“It does not do to leave a live dragon out of your calculations, if you live near him.”― J.R.R. Tolkien, The Hobbit
The Desolation of a Boy
When I first saw my father’s balls, it was the second time I saw him before he died again. His first death came from an unattended stroke that left him unable to keep himself fully clothed.
My sister was a doctor who tended was tending to him at the time. Wiping his mouth and putting in his IV drip.
Here was the man who beat my mother unconscious when I was a child. I hated her for it. I hated that she was weak. She couldn’t stand up for herself. If she couldn’t defend herself, how could she be strong enough to defend her child? She couldn't.

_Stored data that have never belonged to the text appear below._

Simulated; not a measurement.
{"formula": "Ca3Ir2In3", "space_group": "Pnma", "property": "orbital make-up of the electronic states", "method": {"name": "r²SCAN, with Löwdin's projections of the states", "program": "our DFT code", "known_error": "In our tests on 61 crystals, our DFT code and VASP agreed within 0.05 eV on a centre and 1 point on a share nine times in ten, but another choice of orbitals often changes a share by 10 to 60% of itself, and typically moves a centre by 0.1 eV, or by 0.3 for an early metal's d and 0.7 for a metal's p."}, "notes": ["Our DFT code projects the states on free atoms' orbitals, made orthogonal by Löwdin's method, and our own script averages over energy, so counts and shares are approximate.", "A shell's centre is the mean energy of the middle 80% of its filled states, over all its element's atoms, and its marks are the means around their 10% and 90% points. Its count includes its share of the bonds, so a formally empty shell has one too.", "Energies are from the Fermi level, and states are counted down to −12 eV, or −17 for In 5s and In 5p. A shell may have gaps between its marks, so its centre is a mean and needn't be a level. Weight in a distant band can pull a mark far out, and the centre too.", "Densities of states are of both spins, and are converged to about 5%, except beside narrow peaks and in dips. Those at the Fermi level are averaged over about 0.1 eV, so beside a steep edge they take in its tail.", "The rest of the states lies in shells that aren't named, such as most elements' outer s, or in no orbital, as between the atoms. Most metals' empty p shells aren't projected on, so their neighbours' counts and shares take in part of that weight.", "The empty d shell of Ca is projected on for the shares, and not for the counts.", "The d shell of Ca is wide enough to take in part of the neighbours' states, so its weight at the Fermi level can be too high.", "These states are calculated without spin–orbit coupling, which would split In 5p and Ir 5d."], "structure": {"cell": {"a": 8.203, "b": 16.149, "c": 5.951}, "sites": [["Ca", "4c", 0.1799, 0.25, 0.1329], ["Ca", "8d", 0.0387, 0.1103, 0.5947], ["Ir", "8d", 0.1237, 0.6084, 0.886], ["In", "4c", 0.3365, 0.25, 0.6121], ["In", "8d", 0.1706, 0.0372, 0.1015]], "relaxed_in": "r²SCAN", "starting_structure": "a calculated one from the Alexandria database"}, "values": {"filled_shells": {"Ir 5d": {"electrons_per_atom": 8.4, "centre_eV": -2.18, "lower_mark_eV": -3.4, "upper_mark_eV": -1.2}, "In 5s": {"electrons_per_atom": 1.4, "centre_eV": -5.75, "lower_mark_eV": -7.7, "upper_mark_eV": -2.0}, "In 5p": {"electrons_per_atom": 2.5, "centre_eV": -2.43, "lower_mark_eV": -5.2, "upper_mark_eV": -0.4}}, "states_at_the_fermi_level_per_eV_per_atom": 0.5, "mean_states_per_eV_per_atom_in_ranges_from_the_fermi_level": {"−1.5 to 0 eV": 0.51, "−0.3 to 0 eV": 0.36, "0 to 0.3 eV": 0.54, "0 to 1.5 eV": 0.58}, "shares_at_the_fermi_level_percent": {"In 5p": 41, "Ir 5d": 25, "Ca 3d": 21, "In 5s": 3, "the rest": 11}, "states_at_the_fermi_level_per_eV_per_atom_of_its_element": {"Ca 3d": 0.28, "Ir 5d": 0.49, "In 5s": 0.039, "In 5p": 0.55}}, "ground_state": {"method": "r²SCAN", "program": "our DFT code", "energy_above_hull_meV_per_atom": 35, "magnetic_order": "none"}, "notes_on_the_results": {"notes": ["Within 1.5 eV of the Fermi level the density of states, per eV and atom and averaged over about 0.1 eV, is highest (0.72) at the lower end of that range. Within 1.5 eV of the Fermi level it is lowest (0.33) at −0.20 eV."]}, "run_times": {"this_property": ["Our DFT code, r²SCAN single point with density of states, 2 runs (32 atoms, 90 k-points, 352-point k-mesh for the density of states): 3.9 to 4.8 min each on 16 vCPUs (Intel Xeon).", "Of these, the runs added for the analysis of the shells (methods run: r²SCAN) used 77 vCPU-minutes.", "Of these, the runs added for the analysis of the Fermi level (methods run: r²SCAN) used 63 vCPU-minutes.", "A calculation may also rest on runs that weren't added for it."]}}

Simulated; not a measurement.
{"formula": "ICl2", "space_group": "P1", "property": "electric field gradients and quadrupole couplings", "method": {"name": "r²SCAN+rVV10", "program": "dft", "known_error": "In our tests on 74 crystals, 83 quadrupole couplings of various elements lay typically 10% from the measured ones, and within 25% four times in five, though small ones can be far off."}, "notes": ["The gradients are for atoms at rest. Vzz is the tensor's principal value of largest size. A coupling is the size of eQVzz/h, for the isotope's tabulated quadrupole moment Q (Stone, IAEA, INDC(NDS)-0833, 2021). A site's number counts its element's sites in the structure's order.", "Spin–orbit coupling is left out, which can move the gradients at and beside I. In our tests it moved some heavy elements' by next to nothing, and Bi's in Bi₂Se₃ by over half.", "The remaining notes are on the crystal's structure and ground state.", "The gap of a halide in r²SCAN+rVV10 is typically 25 to 35% too narrow, by our tests.", "With spin–orbit coupling a gap in r²SCAN+rVV10 is usually too narrow, so it needn't be nearer the real one than the gap without."], "caution": "Some of these results are doubtful; see the notes after them.", "structure": {"cell": {"a": 4.178, "b": 6.884, "c": 7.562, "alpha": 83.87, "beta": 91.15, "gamma": 71.62}, "sites": [["I", "1a", 0, 0, 0], ["I", "1a", 0.1638, 0.7002, 0.5247], ["Cl", "1a", 0.0838, 0.2558, 0.7811], ["Cl", "1a", 0.4221, 0.7029, 0.8341], ["Cl", "1a", 0.6464, 0.2378, 0.1796], ["Cl", "1a", 0.9172, 0.6791, 0.2193]], "relaxed_in": "r²SCAN+rVV10", "starting_structure": "a calculated one from the Open Quantum Materials Database"}, "values": {"sites": {"I1": {"Vzz_1e21_V_per_m2": -169, "asymmetry": 0.06, "isotope": "127I", "quadrupole_coupling_size_MHz": 2810, "highest_NQR_line_MHz": 842}, "I2": {"Vzz_1e21_V_per_m2": 185, "asymmetry": 0.05, "isotope": "127I", "quadrupole_coupling_size_MHz": 3085, "highest_NQR_line_MHz": 925}, "Cl1": {"Vzz_1e21_V_per_m2": 33.7, "asymmetry": 0.14, "Vzz_axis": "towards a neighbouring I", "isotope": "35Cl", "quadrupole_coupling_size_MHz": 66.5, "highest_NQR_line_MHz": 33.3}, "Cl2": {"Vzz_1e21_V_per_m2": -18.2, "asymmetry": 0.83, "Vzz_axis": "at 90° to its shortest bond (to I)", "isotope": "35Cl", "quadrupole_coupling_size_MHz": 36.0, "highest_NQR_line_MHz": 19.9}, "Cl3": {"Vzz_1e21_V_per_m2": 32.4, "asymmetry": 0.16, "Vzz_axis": "towards a neighbouring I", "isotope": "35Cl", "quadrupole_coupling_size_MHz": 64.1, "highest_NQR_line_MHz": 32.2}, "Cl4": {"Vzz_1e21_V_per_m2": -18.1, "asymmetry": 0.85, "Vzz_axis": "at 89° to its shortest bond (to I)", "isotope": "35Cl", "quadrupole_coupling_size_MHz": 35.8, "highest_NQR_line_MHz": 19.9}}}, "ground_state": {"method": "r²SCAN+rVV10", "program": "dft", "energy_above_hull_meV_per_atom": 22, "magnetic_order": "none"}, "notes_on_the_results": {"notes": ["By Löwdin's projections, Cl1's p orbital along the axis of Vzz holds 1.38 electrons, and the two across it 1.96 each on average; Cl2's p orbital along the axis of Vzz holds 1.98 electrons, and the two across it 1.66 each on average; Cl3's p orbital along the axis of Vzz holds 1.39 electrons, and the two across it 1.96 each on average. These counts move charge from anions to cations, so they compare only between sites with like neighbours, and to about 0.03 electron. In our tests such counts followed large changes of a gradient, but not always those of about 10%.", "Where the asymmetry is near 1, Vzz's sign and axis say little.", "The remaining notes are on the crystal's structure and ground state.", "The crystal's relaxation moved far from the starting structure.", "Learned potentials relaxed some other structures of this formula and put them higher, and DFT didn't calculate them, so one may still be lower."]}, "run_times": {"this_property": ["r²SCAN+rVV10 single point with electric field gradients (6 atoms, 210 k-points): 10 s on 16 vCPUs (AMD EPYC).", "r²SCAN+rVV10 single point (6 atoms, 210 k-points): 9 s on 16 vCPUs (AMD EPYC).", "Together these used 5.1 vCPU-minutes."]}}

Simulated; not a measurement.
{"formula": "ZrV3Rh6", "space_group": "P2_1/m", "property": "relaxed structure and formation energy", "method": {"name": "r²SCAN", "program": "dft", "known_error": "On magnetic metals in our tests, it missed measured formation enthalpies by 0.08 eV per atom and volumes by 2% on average. Its competing phases and elements may have used any of our builds. Put on one zero, their energies agreed within 0.13 meV per atom in nine of ten, but about one magnetic run in fifty ended in another state."}, "notes": ["A learned potential took the relaxation's first steps, and DFT finished it. No distortion of lower symmetry was looked for, except any that an order of spins or orbitals brings, so the crystal may be unstable against one.", "The hull is built from a list of measured and predicted phases of these elements, in the same method. Most of those were relaxed by a learned potential and then loosely by DFT, which in a few left the potential's cell as it was.", "In our tests the cohesive energies of 22 transition metals missed by 0.4 eV per atom on average, and a compound carries its elements' errors in proportion.", "The states at the Fermi level are averaged over about 0.1 eV.", "A label such as V1 counts that element's sites, in the structure's order.", "The formation energy is relative to ω-Zr (lower in r²SCAN than its usual form), bcc V and fcc Rh.", "Our list of phases has no other structure of this formula, so none was compared.", "r²SCAN can give a metal moments that are too large, or that the real one lacks, and can choose the wrong order."], "caution": "Some of these results are doubtful; see the notes after them.", "structure": {"cell": {"a": 8.322, "b": 3.921, "c": 8.789, "beta": 93.6}, "sites": [["Zr", "2e", 0.0667, 0.25, 0.3802], ["V", "2e", 0.2487, 0.25, 0.0259], ["V", "2e", 0.439, 0.25, 0.6097], ["V", "2e", 0.6626, 0.25, 0.1836], ["Rh", "2e", 0.1619, 0.25, 0.7138], ["Rh", "2e", 0.3859, 0.25, 0.308], ["Rh", "2e", 0.5327, 0.25, 0.899], ["Rh", "2e", 0.7282, 0.25, 0.4887], ["Rh", "2e", 0.8363, 0.25, 0.8006], ["Rh", "2e", 0.9382, 0.25, 0.0896]], "relaxed_in": "r²SCAN", "before_relaxation": {"source": "a calculated one from the Alexandria database", "space_group": "P2_1/m", "cell": {"a": 8.418, "b": 3.947, "c": 8.817, "beta": 93.12}, "sites": [["Zr", "2e", 0.0679, 0.25, 0.3816], ["V", "2e", 0.2513, 0.25, 0.0229], ["V", "2e", 0.4372, 0.25, 0.6112], ["V", "2e", 0.6642, 0.25, 0.1827], ["Rh", "2e", 0.1599, 0.25, 0.7123], ["Rh", "2e", 0.3874, 0.25, 0.3083], ["Rh", "2e", 0.5329, 0.25, 0.8994], ["Rh", "2e", 0.7267, 0.25, 0.4891], ["Rh", "2e", 0.8358, 0.25, 0.8016], ["Rh", "2e", 0.939, 0.25, 0.0907]]}}, "values": {"formation_energy_eV_per_atom": -0.517, "energy_above_hull_meV_per_atom": 44, "cohesive_energy_eV_per_atom": 5.75, "band_gap_eV": 0.0, "states_at_fermi_level_per_eV_per_atom": 0.73, "unenhanced_sommerfeld_coefficient_mJ_per_K2_per_mol_of_atoms": 1.72, "density_g_per_cm3": 9.99, "volume_Å3_per_atom": 14.31, "magnetic_order": "ferromagnetic", "kind_of_order_is_decided_in_this_method": false, "net_moment_μB_per_formula_unit": 2.27, "dimensions_of_bonding": 3, "is_polar": false, "nearest_neighbours_Å": {"V–Rh": 2.49, "Zr–Rh": 2.68}, "neighbours": {"Zr": "10 Rh at 2.68 to 3.03 Å and 2 Zr at 3.13 Å", "V1": "10 Rh at 2.61 to 2.79 Å and 2 V at 2.82 Å [cuboctahedron]", "V2": "8 Rh at 2.52 to 2.69 Å and 4 V (2 at 2.84 and 2 at 2.97 Å) [distorted cuboctahedron]", "V3": "8 Rh at 2.49 to 2.70 Å and 4 V (2 at 2.82 and 2 at 2.84 Å) [cuboctahedron]", "Rh1 and Rh4": "4 V at 2.52 to 2.79 Å, 5 Rh at 2.78 to 2.86 Å and 3 Zr at 2.80 to 3.03 Å", "Rh2": "5 V (2 at 2.52, 1 at 2.61 and 2 at 2.66 Å), 1 Zr at 2.77 Å and 6 Rh (2 at 2.79, 2 at 2.82 and 2 at 2.85 Å)", "Rh3": "7 V at 2.61 to 2.73 Å and 5 Rh (3 at 2.72 and 2 at 2.79 Å) [cuboctahedron]", "Rh5": "2 V at 2.61 Å, 8 Rh at 2.63 to 2.86 Å and 2 Zr at 2.68 Å [cuboctahedron]", "Rh6": "4 V (1 at 2.49, 2 at 2.66 and 1 at 2.68 Å), 7 Rh at 2.63 to 2.84 Å and 1 Zr at 2.71 Å [cuboctahedron]"}, "shortest_distances_of_other_pairs_Å": {"Zr–V": 3.55}, "lowest_mixture_of_other_formulas": [{"formula": "VRh", "space_group": "Cmmm", "share_of_atoms": 0.6, "formation_energy_eV_per_atom": -0.442, "structure_is_from": "the Materials Project"}, {"formula": "ZrRh3", "space_group": "Pm-3m", "share_of_atoms": 0.4, "formation_energy_eV_per_atom": -0.74, "structure_is_from": "the Materials Project"}], "energy_above_that_mixture_meV_per_atom": 44}, "notes_on_the_results": {"notes": ["The magnetic order is undecided, since the lowest states are too close to rank with confidence."]}, "run_times": {"relaxation_and_ground_state": ["The learned potential PET-OMat, first guess at the structure, which DFT may not use (20 atoms): 6 s on 4 vCPUs (AMD EPYC).", "r²SCAN single point (20 atoms, 36 k-points, spin-polarised): 43 s on 4 vCPUs (Intel Xeon).", "r²SCAN single point, 48 runs: from 6 s (20 atoms, 168 k-points, light settings) to 19 min (80 atoms, 96 k-points, spin-polarised) on 16 vCPUs, summing to 2.0 h.", "r²SCAN relaxation, 4 runs (spin-polarised): from 62 s (40 atoms, 80 k-points, 7 steps) to 5.7 min (80 atoms, 36 k-points, 7 steps) on 16 vCPUs, summing to 10 min.", "r²SCAN single point, 2 runs (spin-polarised, light settings): 4.5 min (20 atoms, 168 k-points) and 16 min (40 atoms, 90 k-points) on 16 vCPUs (Intel Xeon).", "r²SCAN single point, 3 runs (40 atoms, spin-polarised, light settings): from 14 min (90 k-points) to 38 min (96 k-points) on 32 vCPUs, summing to 68 min.", "r²SCAN single point, with its SCF unconverged, 3 runs (40 atoms, spin-polarised, light settings): from 17 min to 23 min (both of those: 90 k-points) on 16 vCPUs (Intel Xeon), summing to 58 min.", "r²SCAN single point with band energies (20 atoms, 384 k-points, bands at 226 k-points, spin-polarised): 1.8 min on 16 vCPUs (Intel Xeon).", "Together these used 92 vCPU-hours."]}}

But how could she defend herself against violent monsters? He stopped beating her when I was in my mid-teens. I internalised her internalised helplessness. When I was bullied in school, I hated myself for being weak. Weak like her.
But I didn’t hate her. I hated him for attacking her. I feared for her. In my dumb child mind, I was unconsciously the coach from Rocky. Yelling at her to get the fuck up and knock him out. But no one listened. There was no one in her corner. When I feel taken for granted, I feel there is no one in mine.
Till this day, if I feel am not being defended, I turn into a angry monster. The one I could not be to save my mother. I become my father’s monster..
But now he was just another old man who couldn’t put his pants on. It gave me no satisfaction. The satisfaction I continue to get is when I summon the monster on my own accord.
The beast that haunted my father is passed on to me. It lives in my blood. It sleeps like Smaug slept on mountains of gold. Left asleep, I am defenseless. But on quiet days, I can hear him breathing.